Charlie7 wrote:Secaucus is on the east side of the Hackensack River
That's correct. However, there is no way for the Northern Branch to get to Secaucus (Junction is implied nowadays), unless it involves crossing the Hackensack River twice
(such as has been proposed with the West Shore Line connector).
AndyB wrote:More than one rep seem to get unconfortable with me as I asked specific questions about equipment, service, passenger potential. They could not say for sure who would operate. NJ Transit or DBOM company
DBOMs will be resisted by NJTRO if the operation involves FRA-compatible operation—that is their territory. If NJT's going ahead with that DMU idea, then operation to Hoboken via West End ought to be standard, otherwise it'd be a waste of dough.

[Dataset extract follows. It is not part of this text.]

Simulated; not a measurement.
{"material": "PdSi on AlSb(001)", "family": "semiconductors under one contact", "design": {"semiconductor": "AlSb", "face": "(001)", "contact": "PdSi"}, "name": "PdSi on AlSb(001)", "semiconductor": "AlSb", "semiconductor_face": "(001)", "contact": "PdSi", "contact_structure": "MnP type", "contact_space_group": "Pnma", "spin": "none, so any magnetic order is left out", "terminating_element": null, "segregated_element": null, "method": "Periodic cells of alternating semiconductor and contact, each with two interfaces and its own orientation of the contact, which takes the strain. The learned potential PET-MAD chose each cell's endings and arrangement. Our DFT code then relaxed all but the semiconductor's middle in r²SCAN (PAW, 480 eV). A barrier joins r²SCAN's Fermi level to the bulk's HSE06 band edges through the electrostatic potential in that middle, with spin–orbit coupling in the valence edge. It and the interface energy are means of the cell's two interfaces. The interface energy is against the bulk semiconductor and the strained contact, whose strain energy is the learned potential's, at the chemical potentials given, and against the pure element for any added atoms. A relaxation has settled once its forces are under 0.12 eV/Å and the next step promises under 0.03 eV, or once they are under 0.35 eV/Å and two steps have gained under 0.03 eV.", "check_against_measurements": {"summary": "The calculated electron barriers were compared with 84 published values, for cleanly laid metals and a few silicides on 16 semiconductors, and their difference between two semiconductors under one contact was 0.42 eV off (root mean square), or 0.38 eV without two partly finished cases. Diamond, SiC, GaN and ZnO were then set aside, as their barriers had been 0.6 to 1.2 eV off in separate checks of changing the contact, and on the other eleven it was 0.30 eV off, against 0.58 eV for predicting none, with barriers that were 0.16 eV too low on average, and nearly 0.4 eV on ZnS, ZnTe and CdTe. The difference between two contacts on one III–V crystal was worse than predicting none, and so was that between two nitrides or other such compounds on Si or Ge. On Ge, counting a later comparison, six of the seven contacts that were calculated under 0.35 eV measure 0.49 to 0.60. The ordered alloys, InAs, GaSb, AlSb, AlP, BP, BAs, BeTe, CdSe, the polar faces of CdS, compound contacts on any of these but Si and Ge, hole barriers, interface energies and the effect of changing the face are unchecked.", "properties": {"electron barrier": {"bar": "missed, with an error in a change of 0.42 eV, against a bar of 0.40 and 1.50 for predicting no change, once two partly finished cases are counted", "least_change_taken_as_resolved": "0.45 eV"}}, "failed": {"a barrier's change between two contacts on one III–V crystal": "an error in a change of 0.22 eV, against a bar of 0.40 and 0.17 for predicting no change", "a barrier's change between two nitrides or other such compounds on Si or Ge": "an error in a change of 0.36 eV, against a bar of 0.40 and 0.26 for predicting no change"}}, "notes": ["every interface is clean and at 0 K; the search lets the outer 3 to 4 Å of each crystal mix, which for a reactive metal can take up most or all of the contact, as that may be only 11 Å thick", "the search is short and can miss the lowest arrangement, and the barriers have no image lowering or band bending", "the k-mesh is shifted to leave out the zone's centre, so states at a band's very edge aren't sampled; a negative barrier means that the Fermi level lies in the band, and its size is rough", "VASP supplied the band edges' small steps from the k-mesh to the true extrema, and the spin–orbit shift"], "caution": "Some of these results are doubtful; see the notes after them.", "electron_barrier_eV": 0.95, "hole_barrier_eV": 0.63, "hse06_band_gap_eV": 1.57, "interface_energy_J_per_m2": 0.37, "values_are": "means over the cells", "cells_without_a_result": 0, "barrier_standard_error_eV": 0.08, "barrier_standard_error_is": "from the 0.14 eV by which such a contact's cells usually scatter", "chemical_potentials_against_the_elements_eV": {"Al": -0.27, "Sb": -0.27, "Pd": -0.51, "Si": -0.51}, "cells": [{"contact_face": "(110)", "contact_strains_percent": [0.8, -5.8], "area_angstrom2": 38.2, "formula": "Al17Pd21Sb16Si17", "electron_barrier_eV": 1.04, "hole_barrier_eV": 0.53, "interface_energy_J_per_m2": 0.43, "rough_electron_barriers_at_the_semiconductors_upper_and_lower_faces_from_the_field_in_its_middle_eV": [0.98, 1.09], "k_mesh": [4, 4, 1], "largest_force_eV_per_angstrom": 0.056, "relaxation_settled": true, "thickest_mixed_layer_angstrom": 0.4, "contact_atoms": 38, "contact_atoms_over_3.6_angstrom_from_the_semiconductors": 24, "structure_from_the_learned_potential": {"lattice_angstrom": [[4.37, 4.37, 0.0], [-4.37, 4.37, 0.0], [3.957, -0.182, 39.271]], "species": ["Pd", "Pd", "Si", "Si", "Pd", "Pd", "Si", "Al", "Pd", "Pd", "Al", "Al", "Sb", "Sb", "Al", "Al", "Sb", "Sb", "Al", "Al", "Sb", "Sb", "Al", "Al", "Sb", "Sb", "Al", "Al", "Sb", "Sb", "Al", "Al", "Sb", "Sb", "Al", "Al", "Sb", "Sb", "Al", "Al", "Pd", "Sb", "Sb", "Pd", "Pd", "Si", "Si", "Pd", "Pd", "Si", "Si", "Pd", "Pd", "Si", "Si", "Pd", "Pd", "Si", "Si", "Pd", "Pd", "Si", "Si", "Pd", "Pd", "Si", "Si", "Pd", "Pd", "Si", "Si"], "cartesian_positions_angstrom": [[0.648, 1.242, -15.739], [0.554, 5.596, -15.715], [-1.617, 4.481, -15.07], [0.644, 3.442, -14.518], [-1.485, 2.218, -14.31], [-1.575, 6.7, -14.2], [4.063, 4.527, -13.666], [0.617, 6.498, -13.144], [-2.483, 4.325, -12.762], [1.89, 4.472, -12.684], [1.284, 2.179, -11.698], [-1.338, 2.192, -11.567], [-2.141, 4.419, -10.051], [2.19, 4.31, -10.02], [-4.33, 4.335, -8.536], [0.022, 4.418, -8.494], [-0.003, 2.182, -6.99], [0.002, 6.573, -6.93], [-2.185, 2.185, -5.408], [2.185, 2.185, -5.408], [-2.185, 4.37, -3.863], [2.185, 4.37, -3.863], [0.0, 0.0, -2.318], [0.0, 4.37, -2.318], [0.0, 2.185, -0.772], [0.0, 6.555, -0.772], [2.185, 6.555, 0.772], [2.185, 2.185, 0.772], [-2.185, 4.37, 2.318], [2.185, 4.37, 2.318], [0.0, 0.0, 3.863], [0.0, 4.37, 3.863], [0.0, 2.185, 5.408], [0.0, 6.555, 5.408], [-2.18, 2.184, 6.949], [2.178, 2.174, 6.94], [2.204, 4.357, 8.475], [-2.166, 4.371, 8.512], [-0.025, 8.635, 10.043], [0.085, 4.443, 10.062], [-2.019, 4.512, 11.441], [0.0, 2.14, 11.491], [0.085, 6.581, 11.743], [2.186, 2.312, 13.271], [-2.134, 2.379, 13.351], [-1.188, 4.571, 13.751], [0.024, 2.324, 14.265], [1.061, 4.474, 14.773], [-3.288, 4.576, 14.916], [3.256, 3.445, 15.071], [1.136, 6.706, 15.618], [-1.118, 1.25, 16.202], [-1.026, 5.624, 16.22], [0.04, 3.455, 16.722], [1.116, 1.194, 17.196], [2.254, 3.375, 17.666], [-2.166, 3.401, 17.648], [0.033, 6.64, 18.176], [2.314, 5.57, 18.662], [0.112, 4.421, 19.161], [-4.283, 4.449, 19.173], [1.231, 2.28, 19.667], [-2.075, 4.356, 20.158], [-0.928, 6.546, 20.666], [-0.955, 2.213, 20.672], [1.222, 5.454, 21.15], [3.479, 4.36, 21.632], 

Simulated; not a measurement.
{"formula": "SrPdZn", "space_group": "P6_3/mmc", "property": "relaxed structure and formation energy", "method": {"name": "r²SCAN", "program": "dft", "known_error": "On alloys and other crystals with few anions or none in our tests, it missed measured formation enthalpies by 0.05 eV per atom and volumes by 1.5% on average. Its competing phases and elements may have used any of our builds. Put on one zero, their energies agreed within 0.13 meV per atom in nine of ten, but about one magnetic run in fifty ended in another state."}, "notes": ["A learned potential took the relaxation's first steps, and DFT finished it. No distortion of lower symmetry was looked for, except any that an order of spins or orbitals brings, so the crystal may be unstable against one.", "The hull is built from a list of measured and predicted phases of these elements, in the same method. Most of those were relaxed by a learned potential and then loosely by DFT, which in a few left the potential's cell as it was.", "In our tests the cohesive energies of 22 transition metals missed by 0.4 eV per atom on average, and a compound carries its elements' errors in proportion.", "The states at the Fermi level are averaged over about 0.1 eV.", "The formation energy is relative to fcc Sr (ferromagnetic in r²SCAN, unlike the real metal; the moments lower that metal by about 8 meV per Sr atom), fcc Pd (ferromagnetic in r²SCAN, unlike the real metal; the moments lower that metal by about 10 meV per Pd atom) and hcp Zn."], "structure": {"cell": {"a": 4.384, "c": 8.633}, "sites": [["Sr", "2a", 0, 0, 0], ["Pd", "2c", "1/3", "2/3", 0.25], ["Zn", "2d", "1/3", "2/3", 0.75]], "relaxed_in": "r²SCAN", "before_relaxation": {"source": "a calculated one from the Alexandria database", "space_group": "P6_3/mmc", "cell": {"a": 4.442, "c": 8.594}, "sites": [["Sr", "2a", 0, 0, 0], ["Pd", "2c", "1/3", "2/3", 0.25], ["Zn", "2d", "1/3", "2/3", 0.75]]}}, "values": {"formation_energy_eV_per_atom": -0.573, "energy_above_hull_meV_per_atom": 0, "cohesive_energy_eV_per_atom": 3.03, "band_gap_eV": 0.0, "states_at_fermi_level_per_eV_per_atom": 0.4, "unenhanced_sommerfeld_coefficient_mJ_per_K2_per_mol_of_atoms": 0.94, "density_g_per_cm3": 6.0, "volume_Å3_per_atom": 23.95, "magnetic_order": "none", "dimensions_of_bonding": 3, "is_polar": false, "nearest_neighbours_Å": {"Pd–Zn": 2.53, "Sr–Zn": 3.33}, "neighbours": {"Sr": "6 Zn at 3.33 Å and 6 Pd at 3.33 Å", "Pd": "3 Zn at 2.53 Å and 6 Sr at 3.33 Å", "Zn": "3 Pd at 2.53 Å and 6 Sr at 3.33 Å"}, "lowest_mixture_of_other_formulas": [{"formula": "Sr2Pd2Zn3", "space_group": "C2/m", "share_of_atoms": 0.583, "formation_energy_eV_per_atom": -0.523, "structure_is_from": "Alexandria"}, {"formula": "Sr2Pd2Zn", "space_group": "Immm", "share_of_atoms": 0.417, "formation_energy_eV_per_atom": -0.606, "structure_is_from": "OQMD"}], "energy_above_that_mixture_meV_per_atom": -15}, "notes_on_the_results": {"notes": ["Another structure of this formula, one built by analogy with a form of CaPdZn, in space group Pnma, lies 5 meV per atom above the crystal, which counts as a tie, and its volume is about 7% smaller.", "The relaxed crystal is itself among the listed phases, one from Alexandria.", "No lower state came from starting with parallel spins."]}, "run_times": {"relaxation_and_ground_state": ["The learned potential PET-MAD, first guess at the structure, which DFT may not use (6 atoms): 11 s on 4 vCPUs (AMD EPYC).", "r²SCAN single point, 5 runs (6 atoms): from 7 s (81 k-points, spin-polarised) to 12 s (726 k-points) on 4 vCPUs (AMD EPYC), summing to 45 s.", "r²SCAN relaxation (6 atoms, 405 k-points, 5 steps): 16 s on 4 vCPUs (AMD EPYC).", "r²SCAN relaxation (6 atoms, 726 k-points, 5 steps): 6 s on 16 vCPUs (AMD EPYC).", "r²SCAN single point with band energies (6 atoms, 405 k-points, bands at 147 k-points): 12 s on 4 vCPUs (AMD EPYC).", "Together these used 7.2 vCPU-minutes."]}}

One NJT rep said that CSX owned this line. I thought NJT now owned it
Nope. Buying out the Bordentown line was one of the major capital expenses of the "River LINE"; and given the bad light that put the Whitman administration in, no subsequent administration in Trenton would be willing to go that route...

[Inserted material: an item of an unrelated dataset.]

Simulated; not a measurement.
{"material": "A free film of polar orthorhombic (Pca2₁) Hf0.5Zr0.5O2 with (011) faces, 6 layers of cations thick, at its crystal's own lattice, bare", "series": ["A free film of polar orthorhombic (Pca2₁) Hf0.5Zr0.5O2 with (011) faces, at its crystal's own lattice, bare. What changes is the thickness.", "A free film of a compound in the phase polar orthorhombic (Pca2₁) with (011) faces, 6 layers of cations thick, at its crystal's own lattice, bare. What changes is the compound.", "A free film of Hf0.5Zr0.5O2 with faces that come from the fluorite cube's {110}, 6 layers of cations thick, at its crystal's own lattice, bare. What changes is the phase and its face.", "A free film of polar orthorhombic (Pca2₁) Hf0.5Zr0.5O2 with (011) faces, 6 layers of cations thick, at its crystal's own lattice. What changes is what cancels the polarisation's bound charge."], "method": "Plane-wave PAW DFT in VASP 6.6.1, with static nuclei and a 600 eV cutoff, on a neutral periodic film of Hf6Zr6O24 with 14 Å of vacuum and a dipole correction. It was cut from the crystal's r²SCAN+rVV10 structure (indexed on a cell of 5.248, 5.039 and 5.061 Å at 90.0°, 90.2° and 90.0°), with a face of 5.248 × 7.142 Å at 89.9°. Hf and Zr fill alternate planes, which cross the film so that each layer has both. Energies are on a 2×1 k-mesh that is shifted off Γ. Levels are on a 2×2 one with Γ, which can miss a band's edge, and so are HSE06's energies, as differences from r²SCAN+rVV10's. One-shot HSE06 is HSE06's energy and levels on r²SCAN+rVV10's orbitals, without self-consistency. There is no vibrational energy, substrate or electrode. The learned potential PET-MAD, with an electrostatic term of ours, relaxed 948 arrangements of a face on 2 cuts between the layers of cations, with the inside held, and then 56 whole films. With its steps, r²SCAN+rVV10 relaxed 3 structures, and this is the lowest that keeps the phase. The others ended -2.37 and -2.37 eV from it. One of DFT's starts had its inside as cut, in case PET-MAD had wrongly lost that form. One that only DFT keeps may have little or no barrier against leaving its phase. No larger cell was searched, and no other phase unless the film fell into it. Every atom was free, with no symmetry. The other functionals' values are single points on that structure and on its crystal's. By our own marks, a film keeps its phase if at most a twentieth of its middle layers' bonds break, as few are new, and as vectors they lie within 0.35 Å of the crystal's on average.", "known_errors": ["r²SCAN+rVV10's shifts of the outer atoms, against 18 from diffraction on TiO2, Al2O3, MgO and ZnO: 64% off on average (our mark is 40%), and 12 are too large in size; 16 of 18 have the right sign. This missed our marks.", "The check of bare surface energies against measurements is pending.", "The crystals' ionisation energies in HSE06, one-shot or self-consistent, against 9 from photoemission on oxides and GaN: 7% off on average (our mark is 10%), and 3 are too large in size; the changes between them are 71% off (mark 50%), and 24 of 27 go the right way. This missed our marks.", "A search with twice the effort, from another seed, found a lower form, by over 0.02 J/m², in 0 of 39 bare films that keep their phase. The largest gain was 0.00 J/m², or 0% of their mean surface energy.", "In PBEsol, Quantum ESPRESSO's energies for each area differ from VASP's by 1.1% on average, in 77 of our bare films.", "On average over the 303 of our bare Hf0.5Zr0.5O2 films that had both, one-shot HSE06 differs from self-consistent HSE06 by 0.2% in the energy for each area, +0.04 eV (+0.6%) in the ionisation energy and +0.12 eV (+2.4%) in the gap."], "doubts": ["Some of these results are doubtful; see the notes after them."], "thickness_at_the_crystal's_density_nm": 1.07, "r²SCAN+rVV10_phase": "Of the 53 bonds that its middle has as cut, it has broken 0, and it has made 2 new. As vectors they lie 0.27 Å from the crystal's. The coordination there is 6.6. So it keeps its phase. It is only metastable, as another film that was found lies 2.37 eV a cell (198 meV per cation) lower in r²SCAN+rVV10, at the same lattice. Of the 53 bonds that that one's middle has as cut, it has broken 7, and it has made 6 new. As vectors they lie 0.67 Å from the crystal's. The coordination there is 6.3. So it has left its phase, as it was cut. Of the compound's crystals that we calculated, each turned and strained to fit, the nearest to its middle is tetragonal (P4₂/nmc), with the atoms a root-mean-square 0.26 Å off, and the next is polar orthorhombic (Pca2₁), at 0.46 Å. That is no close fit.", "energies": {"about": "The film's energy over that of its crystal, for the area of its two faces, so it's their mean.", "excess_energy_J_per_m2": {"r²SCAN+rVV10": 2.112, "r²SCAN": 1.859, "PBEsol": 1.751, "LDA": 2.001, "one-shot HSE06": 1.73, "HSE06": 1.724, "spread_as_percent_of_the_main_value": 18}, "the_compound's_usual_phase": "monoclinic (P2₁/c)", "the_film's_energy_over_that_phase's_crystal_meV_per_cation": {"r²SCAN+rVV10": 862.1, "r²SCAN": 779.6, "PBEsol": 737.8, "LDA": 823.6, "one-shot HSE06": 740.5, "HSE06": 738.7}, "its_own_crystal's_part_of_that_meV_per_cation": {"r²SCAN+rVV10": 38.7, "r²SCAN": 54.6, "PBEsol": 55.2, "LDA": 43.3, "one-shot HSE06": 66.1, "HSE06": 66.5}}, "r²SCAN+rVV10_stress": {"about": "The film's stress beyond its crystal's, as the mean of its two faces. It's positive where a face would shrink, and x is along the cell's first axis.", "excess_stress_N_per_m": {"xx": 0.03, "yy": 4.22, "xy": -0.92}}, "r²SCAN+rVV10_polarisation": {"the_crystal's_bound_charge_by_formal_charges": "0.91 e on each face of the cell (39 μC/cm²), positive on the bottom", "cations'_mean_shift_against_the_anions_along_x_y_and_the_normal_A": {"in_the_crystal": [0.016, 0.204, -0.203], "in_the_film's_middle": [0.009, 0.187, -0.044]}, "that_shift_in_the_middle_along_the_crystal's_as_percent_of_it": 57}, "levels_eV": {"the_top's_vacuum_over_the_bottom's": {"r²SCAN+rVV10": 0.68, "r²SCAN": 0.68, "PBEsol": 0.62, "LDA": 0.62, "HSE06": 0.75}, "about_the_edges": "Against the vacuum beside each face. The film's own edges are its last filled and first empty levels, wherever in the film they lie. The crystal's edges are those of the bulk, placed by the mean potential at the middle layers' cations, so they leave out surface states and confinement.", "the_film's_own_edges": {"r²SCAN+rVV10": {"top": {"ionisation_energy": 6.37, "electron_affinity": 3.0}, "bottom": {"ionisation_energy": 5.68, "electron_affinity": 2.31}, "gap": 3.37}, "one-shot HSE06": {"top": {"ionisation_energy": 7.12, "electron_affinity": 2.53}, "bottom": {"ionisation_energy": 6.44, "electron_affinity": 1.85}, "gap": 4.59}, "HSE06": {"top": {"ionisation_energy": 7.07, "electron_affinity": 2.64}, "bottom": {"ionisation_energy": 6.31, "electron_affinity": 1.89}, "gap": 4.43}}, "the_crystal's_edges": {"r²SCAN+rVV10": {"top": {"ionisation_energy": 7.23, "electron_affinity": 2.65}, "bottom": {"ionisation_energy": 6.55, "electron_affinity": 1.97}, "gap": 4.58}, "one-shot HSE06": {"top": {"ionisation_energy": 7.98, "electron_affinity": 2.19}, "bottom": {"ionisation_energy": 7.3, "electron_affinity": 1.5}, "gap": 5.79}, "HSE06": {"top": {"ionisation_energy": 7.99, "electron_affinity": 2.28}, "bottom": {"ionisation_energy": 7.24, "electron_affinity": 1.53}, "gap": 5.71}}}, "r²SCAN+rVV10_structure": {"about": "Coordinations are Hoppe's effective ones, with their weighted bond lengths. An anion's charge is Bader's, with its hydrogens'. A face's anions are those down to 1.2 Å under its outer layer of cations.", "space_group_within_0.05_A": "P1", "its_cut_leaves_two_like_faces": false, "the_crystal": {"coordination": 6.8, "bond_A": 2.139, "bader_charge_e": 2.67, "anions": ["4 O on 3 cations at 2.11 Å, -1.33 e", "4 O on 4 cations at 2.18 Å, -1.34 e"]}, "layers_of_cations_from_the_top": {"coordination": [5.2, 6.3, 6.6, 6.6, 6.3, 5.1], "bond_A": [2.082, 2.132, 2.13, 2.138, 2.13, 2.089], "bader_charge_e": [2.61, 2.65, 2.66, 2.67, 2.66, 2.6]}, "spacings_between_them_A": [1.511, 1.967, 1.723, 1.856, 1.58], "their_changes_from_the_crystal's_percent": [-15.8, 10.7, -3.9, 4.4, -11.9], "each_face's_anions_and_any_foreign_ones_inside": {"top": ["2 O on 2 cations at 2.00 Å, -1.24 e", "3 O on 3 cations at 2.12 Å, -1.31 e"], "bottom": ["2 O on 2 cations at 2.01 Å, -1.25 e", "2 O on 3 cations at 2.16 Å, -1.33 e"]}, "cell_A": [[5.248, 0.0, 0.0], [0.018, 7.142, 0.0], [0.0, 0.0, 24.2]], "fractional_positions": {"O": "0.0795 0.2366 0.7108; 0.2135 0.7487 0.6889; 0.6228 0.1224 0.6825; 0.7457 0.7013 0.6799; 0.3486 0.4628 0.6310; 0.2473 0.0084 0.6140; 0.8564 0.3964 0.6112; 0.7567 0.9564 0.5995; 0.1355 0.7211 0.5569; 0.6173 0.6393 0.5399; 0.2232 0.2458 0.5363; 0.7216 0.2141 0.5280; 0.8203 0.8951 0.4732; 0.2962 0.9693 0.4671; 0.2442 0.5070 0.4651; 0.7481 0.4664 0.4499; 0.1809 0.2451 0.3986; 0.6517 0.1379 0.3921; 0.2405 0.7255 0.3838; 0.7385 0.7403 0.3819; 0.7094 0.4444 0.3221; 0.1155 0.0289 0.3205; 0.2349 0.4578 0.3100; 0.5653 0.9468 0.2892", "Hf": "0.0306 0.4898 0.6786; 0.5290 0.2201 0.6095; 0.0210 0.9920 0.5390; 0.5143 0.7238 0.4616; 0.9920 0.4919 0.3782; 0.4312 0.1905 0.3247", "Zr": "0.9630 0.9886 0.6783; 0.4707 0.7438 0.6226; 0.9582 0.4855 0.5305; 0.4601 0.2552 0.4654; 0.9950 0.9763 0.3955; 0.4880 0.6923 0.3184"}}, "notes_on_the_results": {"doubts": ["By formal charges, the crystal's polarisation and any moved ions leave over 11 μC/cm² on each face. So its energy and stress include those of the field and the changed polarisation throughout it, and aren't its faces' own.", "Any faces with which it leaves its phase are passed over, so its faces needn't be those that it has at other thicknesses.", "No barrier towards the lower film was calculated, so this one may only rest on a shoulder on the way there."]}, "run_times": ["a crystal's r²SCAN+rVV10 relaxation in VASP, with steps from PET-MAD, 5 runs (12 to 24 atoms): 246 to 776 s each on 16 vCPUs (AMD EPYC, Intel Xeon).", "a search of the faces with the learned potential PET-MAD, 2 runs (36 atoms): 404 to 718 s each on 16 vCPUs (Intel Xeon).", "a film's r²SCAN+rVV10 relaxation in VASP, with steps from PET-MAD, 3 runs (36 atoms): 300 to 1,956 s each on 16 vCPUs (AMD EPYC).", "a film's single points in VASP, in r²SCAN+rVV10, r²SCAN, PBEsol and the LDA, with Bader's charges by critic2 (36 atoms): 598 s on 16 vCPUs (AMD EPYC).", "a film's one-shot HSE06 single point in VASP, after one in r²SCAN+rVV10 (36 atoms): 500 s on 16 vCPUs (AMD EPYC).", "a film's HSE06 single point in VASP, after one in r²SCAN+rVV10 (36 atoms): 2,465 s on 32 vCPUs (AMD EPYC).", "a crystal's single points in VASP, in r²SCAN+rVV10, r²SCAN, PBEsol and the LDA, with Bader's charges by critic2 (12 atoms): 135 s on 8 vCPUs (AMD EPYC).", "a crystal's one-shot HSE06 single point in VASP, after one in r²SCAN+rVV10, 3 runs (12 atoms): 174 to 210 s each on 8 vCPUs (AMD EPYC).", "a crystal's HSE06 single point in VASP, after one in r²SCAN+rVV10, 3 runs (12 atoms): 929 to 1,441 s each on 32 vCPUs (AMD EPYC).", "a crystal's single points in VASP, in r²SCAN+rVV10, r²SCAN, PBEsol and the LDA, with Bader's charges by critic2, 2 runs (12 atoms): 169 to 322 s each on 16 vCPUs (AMD EPYC)."]}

I'd like to know what exactly determined the ridership numbers, and how LRT would be five times higher than DMU? Should we convert the Northeast Corridor to LRT based on ridership projections of LRT versus commuter rail as well...?
I don't like the deception over the "one-seat ride to Manhattan" and never did. DMUs cannot and never will be able to go to NYP (and certainly not to this proposed eight-track 34th Street Station); if DMUs could go to Manhattan, then the CNJ would have been operating their RDCs into NY Penn Station since 1967.
As for DMUs per se, there are still advantages, so long as you operate them to the right destination,
to wit bathrooms (at least on NJT, if used with a cab car such as on the PJ&B test), higher operating speeds (LRTs might be a bit quicker off the line but they won't reach 79 mph or faster), potential greater seat comfort, etc. (They could even use a bilevel cab car with 'em if they wanted...) However, the DMU "shuttle" to the end of the LRT line is not attractive (and NJ-ARP's resistance to this for the Northern versus their proposing it for the ex-CNJ Union County rail link bespeaks the need for a little position-clarification on some levels, WADR).